If your goal is to eke out a living as something similar to an IBM, Salesforce, or SAP consultant, well, we probably don't share the same design sensibilities. That doesn't mean that you're wrong and I'm right, it just means that I probably would hate the resulting system, both as a user and a developer.


• • •


Neither is following every whim of your customers a viable solution. At least not if you are responsible for the design of the solution. And especially not if your application is used by several or maybe all of your customers, e. g. it's your product.


The solution, of course, hides between these straw man-esque solutions. And depends on your ability to make the correct decisions on whether to specifically implement support for something, or introduce flexibility to accommodate variance. And that ability depends on expertise.


That expertise might be technical, it might be domain specific, it might be tied to an understanding of your target audience: how they work, or how they earn their money. But it must also be grounded in an idea of what your system is, what it is in the process of becoming, and what your goals are for its future.

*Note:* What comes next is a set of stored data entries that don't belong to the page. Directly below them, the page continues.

ZnZrHf2C (space group P42mc) by ML-r2SCAN meta-GGA -> ρ0 × λ 18.2 ×10⁻¹⁶ Ω m²
Sn2OIF (space group R-3c) by ML-r²SCAN+SOC -> hole-band spin splitting 0.00 meV
ZnPdCa2 (space group Amm2) by ML-r2SCAN meta-GGA -> imaginary part of the dielectric constant due to interband transitions at 3 eV 5.11
cubic spinel Rh2CuO4 by ML-r2SCAN meta-GGA -> largest frequency gap in the phonon band structure 59 cm^-1
Pd5Zn7Al6Ca2 (space group P4/mmm) by ML-r2SCAN meta-GGA -> DOS at the Fermi level 0.340 per eV per atom
MgGaMoO4 (space group R3m) by ML-r²SCAN+U -> ferromagnetic stabilization energy relative to the lowest competing magnetic order -103 meV per magnetic atom
Mg2Ni3Ta (space group P4/mmm) by ML-r2SCAN meta-GGA -> elastic constant C11 189 GPa
Gd2SrF8 (space group C2/m) by ML-r2SCAN meta-GGA -> estimated direct band gap 6.80 eV
PtGeS3 (space group P312) by ML-r²SCAN+rVV10 -> universal anisotropy index A^U 6.0
TiAl2O5 (space group Cmcm) by ML-r2SCAN meta-GGA -> ionic permittivity 11.8
ZrFe10Ca3O20 (space group C2/m) by ML-r²SCAN+U shifted to the HSE06 gap -> zero-frequency electronic birefringence Δn(0) 0.071
PtIrLa2 (space group Amm2) by ML-r2SCAN meta-GGA -> rms Fermi velocity ⟨v_F²⟩^(1/2) 6.30 ×10⁵ m/s
Pb3Zr2Mg4Gd6 (space group P4332) by ML-r2SCAN meta-GGA -> elastic modulus 82 GPa
ZrNb15O41 (space group P4mm) by ML-r2SCAN meta-GGA -> K 166 GPa
Sr4Ir3C5 (space group C2/m) by ML-r2SCAN meta-GGA -> net magnetic moment μ 0.000 μ_B/atom
GaZr6Sb (space group Pm-3) by ML-r2SCAN meta-GGA -> imaginary part of the dielectric constant due to interband transitions at 3 eV 13.8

Neural-network predictions for possibly hypothetical materials (not calculations):

formula; space group; theory; result
germanium disulfide; P2_1/c; ML-r2SCAN+rVV10 and r2SCAN; polaron-renormalized electron effective mass 0.9 m₀
Ba2SrNi4Sn2As2; P-6m2; ML-r2SCAN meta-GGA; imaginary part of the relative permittivity at 633 nm 10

Neural-network predictions for materials that may not exist.

Ag₂As₂O₅F₂ (C2/c) by ML-r2SCAN+rVV10 => bulk modulus 45.2 GPa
{"compound": "Tl3BiTe6", "space_group": "No. 8", "method": "ML-r2SCAN meta-GGA", "electronic band gap at the r2SCAN level without SOC [eV]": 0.44}
{"compound": "Rb3Cs3Te5H4S4", "space_group": "No. 164", "method": "ML-r2SCAN meta-GGA", "electronic band gap at the r2SCAN level without SOC [eV]": 1.38}
{"compound": "Cs3(SH)S", "space_group": "P21/c", "method": "ML-r2SCAN meta-GGA", "electronic band gap at the r2SCAN level without SOC [eV]": 2.65}
{"compound": "C8H20Br4N2Pb", "space_group": "P21/c", "method": "ML-r2SCAN meta-GGA", "electronic band gap at the r2SCAN level without SOC [eV]": 2.89}
{"compound": "WCeSrRaN4", "space_group": "No. 12", "method": "ML-r2SCAN meta-GGA", "electronic band gap at the r2SCAN level without SOC [eV]": 0.36}
{"compound": "Ca6Ge2NI", "space_group": "No. 225", "method": "ML-r2SCAN meta-GGA", "electronic band gap at the r2SCAN level without SOC [eV]": 0.43}
{"compound": "CsLiCdS2", "space_group": "C2", "method": "ML-r2SCAN meta-GGA", "electronic band gap at the r2SCAN level without SOC [eV]": 2.81}
{"compound": "Bi2Na2LiCs3", "space_group": "No. 156", "method": "ML-r2SCAN meta-GGA", "electronic band gap at the r2SCAN level without SOC [eV]": 0.59}
{"compound": "C24H20BLa", "space_group": "No. 121", "method": "ML-r2SCAN meta-GGA", "electronic band gap at the r2SCAN level without SOC [eV]": 3.67}
{"compound": "Ba3P2F", "space_group": "C2/c", "method": "ML-r2SCAN meta-GGA", "electronic band gap at the r2SCAN level without SOC [eV]": 1.30}
{"compound": "H4C7S4N", "space_group": "No. 15", "method": "ML-r2SCAN meta-GGA", "electronic band gap at the r2SCAN level without SOC [eV]": 2.09}
{"compound": "ZnCd2Hg2PbSe6", "space_group": "Pmn21", "method": "ML-r2SCAN meta-GGA", "electronic band gap at the r2SCAN level without SOC [eV]": 0.73}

Acknowledge that both the system and the world around it are living things, and that the pressures that are put on it, and by extension you, always will be changing. If not, that's probably because people have stopped caring, or process has isolated you from the specific realities of its use. Neither of these things are good. Because what's the point of acknowledging thate things change if you don't also observe said change. The design process must not only take the present into account but also anticipate, and create, movement.


It's not easy, and we'll stumble, take wrong turns, and make silly pratfalls. So create systems that are amenable to change. Try to anticipate movement, but don't build towering abstractions to support hypotheticals. Don't introduce unbounded and ill-defined flexibility, because then you will lessen your knowledge of where you are, and make it harder to move forward. Systematise and model behaviours and data so that you can reason about your system. But value the lived realities of your users higher than the categories and processes you have designed for them, but in turn, don't confuse that with letting your users dictate how the system should be designed.